_WHAT IS BEING ASKED:_
Begin with the first line of the listing and quote every line through the one containing "with Bader's analysis"; give only those lines.

[[ STORED DATA, beginning ]]

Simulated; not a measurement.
{"formula": "Mg2HgSe3", "space_group": "Cc", "property": "Bader charges", "method": {"name": "r²SCAN+rVV10, with Bader's analysis of the density", "program": "our DFT code", "known_error": "In our tests on over 100 crystals, our DFT code's and VASP's mean charges of an element differed by 0.01 e in the median, and by about 0.3 e at most, in perchlorates, where our DFT code's match a calculation with all the electrons."}, "notes": ["Sites are numbered by element in the order of the structure's list, and are given only where an element's atoms differ by 0.05 e or more.", "A Bader charge is not an oxidation state: in a salt it's usually smaller, and in an alloy it also counts how the atoms share the space.", "Our own script averages the atoms' charges, and gives any maximum of the density on a bond between two like atoms of a non-metal or metalloid to those atoms.", "The values leave out spin–orbit coupling.", "The remaining notes are on the crystal's structure and ground state.", "The gap in r²SCAN+rVV10 is typically 20 to 30% too narrow, by our tests."], "values": {"mean_charges_e": {"Mg": 1.65, "Hg": 0.44, "Se": -1.25}, "charges_of_unlike_sites_e": {"Se1": -1.05, "Se2": -1.35, "Se3": -1.34}, "mean_basin_volumes_Å3": {"Mg": 6.8, "Hg": 26.9, "Se": 40.4}}, "structure": {"cell": {"a": 7.338, "b": 12.708, "c": 7.362, "beta": 109.62}, "sites": [["Mg", "4a", 0, 0.0822, 0], ["Mg", "4a", 0.0043, 0.249, 0.5005], ["Hg", "4a", 0.0033, 0.4138, 0.0002], ["Se", "4a", 0.3706, 0.0878, 0.1162], ["Se", "4a", 0.3745, 0.257, 0.6311], ["Se", "4a", 0.3895, 0.4162, 0.1309]], "relaxed_in": "r²SCAN+rVV10", "starting_structure": "a calculated one from the Alexandria database"}, "ground_state": {"method": "r²SCAN+rVV10", "program": "our DFT code", "energy_above_hull_meV_per_atom": 33, "magnetic_order": "none"}, "run_times": {"this_property": ["Our DFT code, r²SCAN+rVV10 single point with Bader charges (12 atoms, 5×5×5 k-mesh): 11 s on 16 vCPUs (AMD EPYC)."]}}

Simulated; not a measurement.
{"formula": "Ag7AsS6", "space_group": "P2_13", "property": "relaxed structure and ground state", "method": {"name": "RPBE", "program": "dft", "in_general": "The crystal is relaxed with density functional theory in a plane-wave PAW code, using RPBE, a GGA functional, with spin. DFT starts from a learned potential's guess (PET-MAD or PET-OMat) where that lies near the starting structure, and from the starting structure too where the guess goes far. A few collinear magnetic orders are tried wherever a moment survives, and the relaxation keeps the starting symmetry unless such an order lowers it. All this is at 0 K, for perfectly ordered crystals, without zero-point energy, spin–orbit coupling, a Hubbard U or long-range dispersion forces."}, "structure": {"cell": {"a": 10.902}, "sites": [["Ag", "4a", 0.3608, 0.3608, 0.3608], ["Ag", "12b", 0.0236, 0.2774, 0.0047], ["Ag", "12b", 0.0679, 0.8872, 0.7411], ["As", "4a", 0.7409, 0.7409, 0.7409], ["S", "4a", 0.2323, 0.2323, 0.2323], ["S", "4a", 0.4901, 0.4901, 0.4901], ["S", "4a", 0.8607, 0.8607, 0.8607], ["S", "12b", 0.1385, 0.1207, 0.8711]], "relaxed_in": "RPBE", "starting_structure": "a measured one from the Crystallography Open Database", "before_relaxation": {"space_group": "P2_13", "cell": {"a": 10.475}, "sites": [["Ag", "4a", 0.354, 0.354, 0.354], ["Ag", "12b", 0.009, 0.2733, 0.0185], ["Ag", "12b", 0.0746, 0.9034, 0.7349], ["As", "4a", 0.7527, 0.7527, 0.7527], ["S", "4a", 0.2202, 0.2202, 0.2202], ["S", "4a", 0.4868, 0.4868, 0.4868], ["S", "4a", 0.8736, 0.8736, 0.8736], ["S", "12b", 0.1234, 0.1279, 0.8575]]}}, "values": {"volume_Å3_per_atom": 23.14, "density_g_per_cm3": 5.24, "formation_energy_eV_per_atom": -0.05, "band_gap_eV": 0.63, "least_direct_gap_eV": 0.63, "magnetic_order": "none"}, "measured": ["Measured at an unlisted temperature: a = 10.475 Å (Pertlik, Journal of Solid State Chemistry, 1994; COD 9012202). The relaxed volume is 12.7% larger. In the measured cell, the relaxed fractional coordinates put every atom within 0.24 Å of its measured place."], "notes_on_the_results": {"notes": ["Relaxed Ag₇AsS₆: space group P2_13, 56 atoms in the primitive cell, 23.14 Å³ per atom, 5.24 g/cm³", "Neighbours: Ag1 has 2 S at 2.43 and 2.44 Å (180° apart) and 3 Ag at 3.10 Å. Ag2 has 3 S (1 at 2.54, 1 at 2.57 and 1 at 2.58 Å) and 2 Ag at 3.10 and 3.14 Å [AgS₃, with angles of 102, 125 and 131°]. Ag3 has 4 S (2 at 2.54 to 2.62 and 2 at 2.98 to 3.01 Å, the nearest two 134° apart) and 3 Ag (2 at 3.10 and 1 at 3.14 Å) [AgS₄, with angles of 95, 103, 116 and 134°]. As has 4 S (3 at 2.22 and 1 at 2.26 Å) [AsS₄ tetrahedron]. S1 has 4 Ag (1 at 2.43 and 3 at 2.54 Å). S2 has 7 Ag (1 at 2.44, 3 at 2.54 and 3 at 2.98 Å). S3 has 1 As at 2.26 Å and 3 Ag at 2.62 Å. S4 has 1 As at 2.22 Å and 3 Ag (1 at 2.57, 1 at 2.58 and 1 at 3.01 Å).", "Formation energy: −0.050 eV per atom, from fcc Ag (space group Fm-3m), grey As (space group R-3m) and orthorhombic S₈ (space group Fddd).", "Magnetism: no moments survive from a start with parallel spins.", "Band gap (RPBE): 0.63 eV, direct, at Γ."]}, "run_times": {"this_calculation": ["The learned potential PET-MAD, first guess at the structure, which DFT may not use (56 atoms): 13 s on 4 vCPUs (AMD EPYC).", "RPBE single point, 2 runs (56 atoms): 20 s (32 k-points) and 47 s (3×3×3 k-mesh, spin-polarised) on 16 vCPUs (AMD EPYC).", "RPBE relaxation (56 atoms, 3×3×3 k-mesh, 8 steps): 1.7 min on 16 vCPUs (Intel Xeon).", "RPBE single point with band energies, 2 runs (56 atoms, 3×3×3 k-mesh): 24 s (bands at 3 k-points) and 1.8 min (bands at 31 k-points) on 16 vCPUs (AMD EPYC).", "Together these used 81 vCPU-minutes."]}}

[[ STORED DATA, end ]]

_SOLUTION FOR THIS PROBLEM:_
Simulated; not a measurement.
{"formula": "Mg2HgSe3", "space_group": "Cc", "property": "Bader charges", "method": {"name": "r²SCAN+rVV10, with Bader's analysis of the density", "program": "our DFT code", "known_error": "In our tests on over 100 crystals, our DFT code's and VASP's mean charges of an element differed by 0.01 e in the median, and by about 0.3 e at most, in perchlorates, where our DFT code's match a calculation with all the electrons."}, "notes": ["Sites are numbered by element in the order of the structure's list, and are given only where an element's atoms differ by 0.05 e or more.", "A Bader charge is not an oxidation state: in a salt it's usually smaller, and in an alloy it also counts how the atoms share the space.", "Our own script averages the atoms' charges, and gives any maximum of the density on a bond between two like atoms of a non-metal or metalloid to those atoms.", "The values leave out spin–orbit coupling.", "The remaining notes are on the crystal's structure and ground state.", "The gap in r²SCAN+rVV10 is typically 20 to 30% too narrow, by our tests."], "values": {"mean_charges_e": {"Mg": 1.65, "Hg": 0.44, "Se": -1.25}, "charges_of_unlike_sites_e": {"Se1": -1.05, "Se2": -1.35, "Se3": -1.34}, "mean_basin_volumes_Å3": {"Mg": 6.8, "Hg": 26.9, "Se": 40.4}}, "structure": {"cell": {"a": 7.338, "b": 12.708, "c": 7.362, "beta": 109.62}, "sites": [["Mg", "4a", 0, 0.0822, 0], ["Mg", "4a", 0.0043, 0.249, 0.5005], ["Hg", "4a", 0.0033, 0.4138, 0.0002], ["Se", "4a", 0.3706, 0.0878, 0.1162], ["Se", "4a", 0.3745, 0.257, 0.6311], ["Se", "4a", 0.3895, 0.4162, 0.1309]], "relaxed_in": "r²SCAN+rVV10", "starting_structure": "a calculated one from the Alexandria database"}, "ground_state": {"method": "r²SCAN+rVV10", "program": "our DFT code", "energy_above_hull_meV_per_atom": 33, "magnetic_order": "none"}, "run_times": {"this_property": ["Our DFT code, r²SCAN+rVV10 single point with Bader charges (12 atoms, 5×5×5 k-mesh): 11 s on 16 vCPUs (AMD EPYC)."]}}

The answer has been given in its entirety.